Butter Streusel Coffee Cake

 

By substituting cream cheese for some of the butter, this coffee cake has that familiar tang and amazingly light texture, without leaving an oily sheen on your fingers.

Dough

¾ cup (6 ounces, 170g) whole milk, at room temperature

6 tablespoons (3 ounces, 85g) cream cheese, at room temperature

6 tablespoons (3 ounces, 85g) unsalted butter, at room temperature

¼ cup (1 ¾ ounces, 50g) granulated sugar

1 large egg

2 teaspoons (7g) instant or active dry yeast

1 teaspoon salt

3 to 3 ¼ cups (12 ¾ ounces, 361g) King Arthur Unbleached All-Purpose Flour

Filling

½ cup (3 ¾ ounces, 106g) light brown sugar

2 tablespoons (1/2 ounce, 14g) King Arthur Unbleached All-Purpose Flour

1 teaspoon ground cinnamon

¼ teaspoon ground cardamom

¼ teaspoon freshly grated nutmeg

1/8 teaspoon ground cloves

Milk for brushing

Streusel

1 ¼ cups (5 3/8 ounces, 152g) King Arthur Unbleached All-Purpose Flour

½ cup (3 ¾ ounces, 106g) light brown sugar

2 tablespoons (7/8 ounce, 22g) granulated sugar

¼ teaspoon salt

¼ teaspoon cinnamon

½ cup (4 ounces, 114g) unsalted butter, melted and cooled

For the dough: Combine all of the dough ingredients in the order listed in a large mixing bowl (use the paddle attachment on a stand mixer) or the pan of a bread machine set on the Dough cycle.
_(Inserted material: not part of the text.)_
1. orthorhombic Zr(CO3)2 (Pbcn): ML-r2SCAN (remark: without LO-TO splitting) ω_max(Γ) 1711 cm^-1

Mix until a smooth, soft dough comes together. Knead until the dough is smooth and shiny. It will be soft but shouldn’t stick to your finger when lightly touched. Cover and let rise until puffy-looking (it won’t quite double), about 1 hour.

For the filling: Mix all of the ingredients except the milk together until evenly blended; set aside.

For the streusel: Whisk together the flour, sugars, salt, and cinnamon until blended. Pour in the butter, all at once, and stir until the dry ingredients are evenly moistened. The mixture may solidify some; that’s ok.

To assemble:  Preheat the oven to 350°F. Grease two 9” round pans.

After the first rise, turn the dough out onto a floured work surface and press out into a rectangle 12” wide by 14” tall. Cut the dough into 4 lengthwise strips. Brush a strip with the milk and pour a 1” stripe of the filling mixture down the center.

 

Pinch the dough closed over the filling. Repeat with the remaining strips of dough.

 

Twist the dough and place one end in the center of one of the prepared pans. Wind the dough around in a spiral, leaving ½” of space between the coils for the dough to expand into (and to capture chunks of the streusel you’ll be sprinkling on top). Use two strips of dough per pan.

Repeat the process to fill the second pan, then crumble the streusel over, dividing it evenly between the pans, using all of it.

Let the coffee cakes rise for 30 minutes, then bake for 28 to 32 minutes, until deep golden brown and cooked through in the center. Remove from the oven and cool for 10 minutes before ripping in to it, if you can hold off for that long!